I own 60%, the housing association the other 40%. I bought the flat at a full market value of £150,000 in Feb 2007. Through my existing mortgage I have paid off about £13,000 of the £90,000 borrowed. I'm 3 years into a 5yr fixed rate deal with Santander. I'd like to buy the remaining 40% as my income has increased to £41k. The value of the flat is probably £145,000 to £150,000 so I'd need an extra mortgage of £58,000 to £60,000. The question is, can I get an additinal mortgage through lenders other than Santander? e.g. HSBC or somehwere else? Or do I have to have the two mortgages through the same lender? Would HSBC insist on having a 10% deposit even though I would have the deposit through another lender? I have about £5,000 I can put towards the purchase, e.g. £1,000 legal fees, £2,000 to give me an overall 10% deposit (£15k of say £150,000), and £2k for arrangement fees and survey. Any mortgage advisors out there?

Public Comments

  1. There is no real reason why you cannot have 2 mortgages with 2 different lenders.
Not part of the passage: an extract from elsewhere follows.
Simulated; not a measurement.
{"formula": "LaRhAs2", "space_group": "R-3m", "property": "optical response and colour of a metal", "method": {"name": "r²SCAN", "program": "dft", "known_error": "In our tests on 21 metals, its reflectance near 633 nm missed the measured one by 4 percentage points in the median, but by 19 to 28 in copper, TiN and AuAl₂, and in an earlier test by 38 in VN."}, "notes": ["The spectrum is that of independent particles, without local fields or spin–orbit coupling. The free electrons' damping isn't calculated, but taken as 0.1 eV. The transitions between bands are smeared by 0.1 eV, and their lifetimes, which would smooth peaks and dips, are left out.", "A reflectance is a flat surface's at normal incidence, and the colour is that of its mirror reflection in daylight. They and ε are means over polarisations. The film is free-standing and has that mean ε, and the sunlight is AM1.5G. The sphere is far smaller than the wavelength, and a value for a range is a mean over photon energy. The dip is the lowest clear local minimum from 390 to 750 nm, and its place is only rough.", "r²SCAN misplaces the f levels of La, so the transitions from or to them are unreliable."], "caution": "Some of these results are doubtful; see the notes after them.", "structure": {"cell": {"a": 4.075, "c": 17.234}, "sites": [["La", "3a", 0, 0, 0], ["Rh", "3b", 0, 0, 0.5], ["As", "6c", 0, 0, 0.2266]], "relaxed_in": "r²SCAN", "starting_structure": "a calculated one from the Alexandria database"}, "values": {"unscreened_plasma_energy_of_free_electrons_eV": null, "polarisation_of_plasmon_and_onset": "none, as they are those of the mean ε", "lowest_plasmon_eV": null, "interband_onset_eV": null, "reflectance_percent": {"450 nm": 44, "550 nm": 48, "633 nm": 51, "650 nm": 51}, "permittivity_at_633_nm": {"ε1": 4.3, "ε2": 20}, "dip_in_reflectance": {"wavelength_nm": 390, "reflectance_percent": 40}, "interband_ε2": {"0.5 eV": 35, "0.75 eV": 38, "1 eV": 31, "1.25 eV": 27, "1.5 eV": 26, "2 eV": 19, "3 eV": 12, "5 eV": 8.8}, "colour_CIELAB": {"L*": 75, "a*": 1, "b*": 4, "C*": 4}, "sunlight_absorbed_by_an_opaque_piece_percent": 49, "daylight_through_a_10_nm_film_percent": 26, "width_of_hyperbolic_range_eV": 0.0, "absorption_of_a_small_sphere_in_water_um2_per_um3": {"400 to 700 nm": 14, "700 to 1350 nm": 4.1}, "mean_interband_ε2_from_800_to_2500_nm": 31}, "ground_state": {"method": "r²SCAN", "program": "dft", "energy_above_hull_meV_per_atom": 91, "magnetic_order": "none"}, "notes_on_the_results": {"notes": ["In this method it is a semimetal, whose few free carriers depend on how the Fermi level is smeared. Their plasma energy comes out about 1.2 eV (1.3 across c and 0.8 along c), which is too rough to count as a value, and the plasmon gets none either.", "Up to 8 eV, the mean ε₂ of the transitions between bands has local peaks of 38 at 0.7 eV and 13 at 5.6 eV. It is already over 1 at 0.3 eV, the lowest energy that is looked at, so no onset is given.", "At 633 nm, depending on the polarisation, it reflects 53% across c and 46% along c, a contrast of 7 points.", "The absorption of a small sphere of it in water has no strong, clear peak between 0.5 and 5 eV, but rises to 47 μm² per μm³ by 5 eV. The sphere's plasmon needs ε₁ near −3.5 and a small ε₂.", "From 3.76 eV to 4.39 eV, ε₁ is negative for one polarisation and positive for another, and that is the widest of several such stretches. But to count as hyperbolic it has to be larger in size than ε₂ in both, and no such range is 0.05 eV wide. Within that stretch it comes nearest at 4.04 eV, where ε is −2.7 + 11i across c and 5.4 + 11i along c.", "The remaining notes are on the crystal's structure and ground state.", "Another structure of this formula, one from Alexandria in space group Cmcm, lies 24 meV per atom below the crystal.", "The ground state's bands, in r²SCAN, touch or overlap only slightly, and that functional can close a real gap."]}, "run_times": {"this_property": ["r²SCAN single point with independent-particle optics (4 atoms, 864 k-points, 71 bands, k·p interpolation between the k-points): 72 s on 4 vCPUs (Intel Xeon)."]}}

Do not get confused about the "deposit". Lenders will not usually lend more than a certain percentage of the value of the property. Typically at the moment you won't get more than about 80%. The remaining 20% is not a "deposit" as such, and there is no need to have that money available in cash. A lot of the confusion comes because in a normal house move purchase the seller does want a deposit, so you do need to provide cash up front, and this is also a big part of the extra cash you need to provide on top of the mortgage. As you are effectively re-mortgaging to buy out the shared owner, the lender will make their decision on how much to lend based on the equity in the property in total. EG they will only lend so much that the total amount owing on the property is (say) 80% of its actual total value. Obviously the actual percentage depends on the lender and their assessment of your financial security. The situation is made slightly more complicated if you have 2 different lenders, because the first lender takes priority, so if things do go wrong they will get what they are owed first. The second lender then gets what's left. So the second lender might be even more conservative with what they are prepared to lend. My guess is that if the house is worth £150,000 and you only have £13,000 equity, then you will struggle to get a mortgage for all of the remaining £60,000. If the lender wants at least 20% equity then you will get at most £43,000 and you would have to find £17,000 cash.
  2. No reason why not if you qualify although it is best to stay with a single lender as it keeps matters tidy. Speak with your existing lender about it before you decide to go elsewhere.